Growing Up Is Hard To Do

I've recently discovered that I'm growing up. Yes, at 45 I am finally growing up. It's tough. No matter the age. Some, okay most, grow up around 17-21 when they leave home for the first time. Yes, I left home about the same time - sort of. I lived in the same town/city as my folks/family. So, growing up and leaving didn't really happen until 2008, but after two months away the Universe decided I needed to go back to my hometown. So, I did until January 2010. It was then I came back to the one place I wanted to be since 1982. I've been quite happy here. I feel like I'm "home" so to speak. That is until about four months ago when I hit that major depression. Which was a very dark and scary time. I'm not there anymore, but I realized then it was because I was truly growing up.

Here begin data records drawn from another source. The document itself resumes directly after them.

Simulation summary

crystal, space group, system, functional, remark, result, lab value
HfZnIn, P63/mmc, -, MACE-MPA-0 (machine-learned potential), without LO-TO splitting, highest optical phonon frequency at Γ 205 cm-1, -
ordered GaP0.4As0.6, No. 119, -, r2SCAN, -, computed smallest direct gap 1.431 eV, "GaP0.4As0.6 (alloy, F-43m): band gap = 1.91 eV (300 K)"
Mg2Cd5Te7, R3m, -, HISS, -, computed electronic band gap 2.17 eV, -
anti-ReO3 Cu3N, -, +1.5% biaxial strain in the (001) plane, PBEsol, -, elastic strain energy 5.551 meV per atom; average of the two in-plane principal stresses (tension taken as positive) 4.305 GPa, -
Br2NbO, No. 5, -, r2SCAN+D3(BJ), -, computed electronic band gap 1.09 eV, -
Ti2MoAu, Fm-3m, -, r2SCAN-L, -, density of electronic states g(E) within roughly 0.2 eV on either side of the Fermi level 0.990 states/eV per atom; Fermi velocity averaged over the Fermi surface 2.984 10⁵ m/s, -
Hg2InRbSe4, No. 23, -, PET-MAD-S 1.6+D3(BJ) (machine-learned potential), -, polycrystalline shear modulus in the Voigt-Reuss-Hill approximation 10.00 GPa; VRH-averaged elastic modulus E 25.85 GPa; VRH Poisson's ratio 0.292; polycrystalline P-wave velocity 2.370 km s⁻¹; transverse acoustic velocity vT in polycrystalline form 1.284 km s⁻¹; θD^el 135.2 K, -
alpha-Bi2O5Se, No. 39, -1.6% biaxial strain in the (100) plane, r2SCAN+D3(BJ), without LO-TO splitting, highest optical phonon frequency at Γ 823 cm-1, -
Ti2CrFe, Fm-3m, -, PBEsol, -, frequency of the lowest Γ-point optical mode (negative values denote imaginary frequencies) 220.4 cm-1, -
ordered EuSe0.25Te0.75, No. 166, -, SevenNet-0 (machine-learned potential), -, B0 33 GPa, -
hcp Ag, No. 194, -, PBEsol, -, θD^el 238.8 K, "Ag (fcc, Fm-3m): Debye temperature = 215 K (298 K)"
BaCaAuSb, F-43m, -, PBEsol, -, B0 43 GPa, -
Ag2GeHgTe4, No. 121, +0.5% biaxial strain in the (100) plane, PBEsol, -, frequency of the lowest Γ-point optical mode (negative values denote imaginary frequencies) 23.63 cm-1, -
Bi2Cs2MgSr, No. 115, -, HSE06, -, B0 16 GPa, -
AsOSe, No. 139, -, r2SCAN, without LO-TO splitting, highest optical phonon frequency at Γ 388 cm-1, -
Rb2Ag2TiSe4, C222, -, optB88-vdW, -, B0 25 GPa, -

Q: What does HSE06 give for LuPd (P21/m)?
A: The D(E) averaged from about 0.4 eV below to about 0.4 eV above EF is 0.491 states/eV per atom.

Computed values

Ba₅In₄Sb₆ in Pmmn, no. 59
functional: r²SCAN
optical permittivity ε_opt: 12.24

CsCl-type ScCu
functional: r²SCAN
K0: 96 GPa

Na₆Ni₃MnSb₂O₁₂ in P2, no. 3
functional: HSE06, on the structure from r2SCAN+U, of the electrons alone, at long wavelengths
birefringence: 0.212
index of refraction: 1.836

ZrOTe in P4/nmm, no. 129
functional: BSE on r2SCAN
O K-edge linear dichroism: 1.39 Mb
BSE depth of the lowest-energy O K-edge XAS peak below the CBM: -0.1 eV

wurtzite indium phosphide
functional: r²SCAN
density: 4.70 g cm⁻³
E_coh per atom: 3.27 eV atom⁻¹
measured: InP (F-43m): density = 4.8 g/cm³ (given as specific gravity); InP (zincblende, F-43m): cohesive energy = 3.3 eV per atom

ZnPt3O6 in Cmmm, temperature: 300, mass of: Pt, mass: 40.0
functional: Boltzmann equation in the hybrid HSE06, with Pt's mass set to 40
orientationally averaged κph at T = 300 K from the BTE with HSE06 force constants and an artificial mass for one element: 18.29 W/mK
maximum directional κ_lat at T = 300 K from the phonon BTE with HSE06 force constants and an artificial mass for one element: 25.65 W/mK
lowest directional κL at 300 K from the HSE06 phonon Boltzmann transport equation with one element's mass modified: 11.51 W/mK
phonon thermal conductivity anisotropy (highest/lowest direction) at 300 K from the Boltzmann equation in HSE06, with mass substitution on one element: 2.23
average isotopically pure lattice thermal conductivity at 300 K (BTE, HSE06, atomic mass of one element changed): 18.60 W/mK
mean frequency-normalised phonon broadening at 300 K from HSE06 Boltzmann transport with one element's atomic mass artificially changed: 1.29 %

thortveitite-type magnesium pyroarsenate in C2/m, no. 12
functional: r²SCAN
volume per atom: 11.8 A^3/atom
measured: volume = 11.77 Å³/atom (diffraction)

AuSbAs in P213
functional: r²SCAN
density: 9.53 g cm⁻³
ΔE vs. competing phases: 28 meV atom⁻¹
E_coh per atom: 2.95 eV atom⁻¹
DOS at EF: 0.48 per eV per atom

NaSc₂S₃ in P6₃/mmc, no. 194
functional: r²SCAN
ΔEf: -2.04 eV atom⁻¹

B-site ordered inverse spinel nickel ferrite in P4₁22, no. 91
functional: r2SCAN+U
frequency ω of the phonon with the highest infrared intensity: 560 1/cm
integrated molar absorption coefficient of the strongest IR line: 1591 km/mol per formula unit
summed intensity of all IR-active modes per unit volume: 75.89 km/mol per Å³
strength of the most intense infrared absorption line normalised to the summed strength of all lines: 29 %
highest Γ-point phonon frequency without LO–TO splitting: 704 1/cm
measured: NiFe2O4 (alloy, Fd-3m): highest zone-centre phonon = 705 cm⁻¹ (295 K, polarized Raman)

BaSn₂Bi in P4/mmm, no. 123
functional: r2SCAN+rVV10
avg. imaginary dielectric constant from band-to-band transitions (800–2500 nm): 46.5
volume-normalized absorption cross-section of a small spherical particle in water, averaged over λ = 700–1350 nm: 2.62 μm² per μm³
volume-normalized absorption cross-section of a small spherical particle in water, averaged over λ = 400–700 nm: 15.0 μm² per μm³

chalcopyrite magnesium germanium arsenide
functional: Boltzmann equation in r2SCAN
Wigner coherence term as a fraction of the total lattice thermal conductivity at 300 K (r2SCAN, Boltzmann transport): 0.97 %
r2SCAN anisotropy ratio (max/min) of the lattice thermal conductivity κL at 300 K: 1.12
lattice thermal conductivity along the least conductive direction at 300 K (r2SCAN): 15.24 W/mK
mean phonon Γ/ω (r2SCAN, 300 K): 0.6 %
average lattice thermal conductivity at 300 K from the Boltzmann transport equation with r2SCAN: 15.85 W/mK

I'm on my own, and learning to really grow up. I'm making serious decisions in life. I'm learning to fly.
I went to Ireland last year. I fell in love with the country, and the people. It wasn't that vacation kind of love - I felt as if I belonged. My friend even commented that she's never met anyone take to Ireland like I had. Well, that still sits in my soul. About four months after we went to Ireland we went to England. I felt very much like I did in Ireland, but not quite the same.
My decisions are weighing on my heart and soul. I believe I know where I belong. Now, how do I get a job in one of the two locations to live out my life? How to I leave my parents behind? I've never had a man that wanted me to be his wife (legally). So, I have nothing else holding me to one place.
Of course I do miss my family & friends back home. But, I only have my parents as far as family is concerned. I know I have a brother, but when he left at 18 he never came back into my life. He's stayed far away and doesn't even know me or my daughter, as I don't know his family either. Mutual seperation I suppose.
The question eats at me. I miss my parents horribly, and my friends as well. All I can say is I believe I know where I belong. I have to try, right? I owe it to me to grow up. Right?
This is scary shit. It's time to grow up. I'm taking the steps to learn how to do it; to learn what I need to do to get where I need to go.
Wish me luck and keep me in your thoughts. Prayers, lit candles and positive thoughts/vibes towards me growing up is VERY appreciated. HUGS!

1 comment:

Motherkitty said...

Follow your heart. If it belongs in Ireland, then you probably do, too.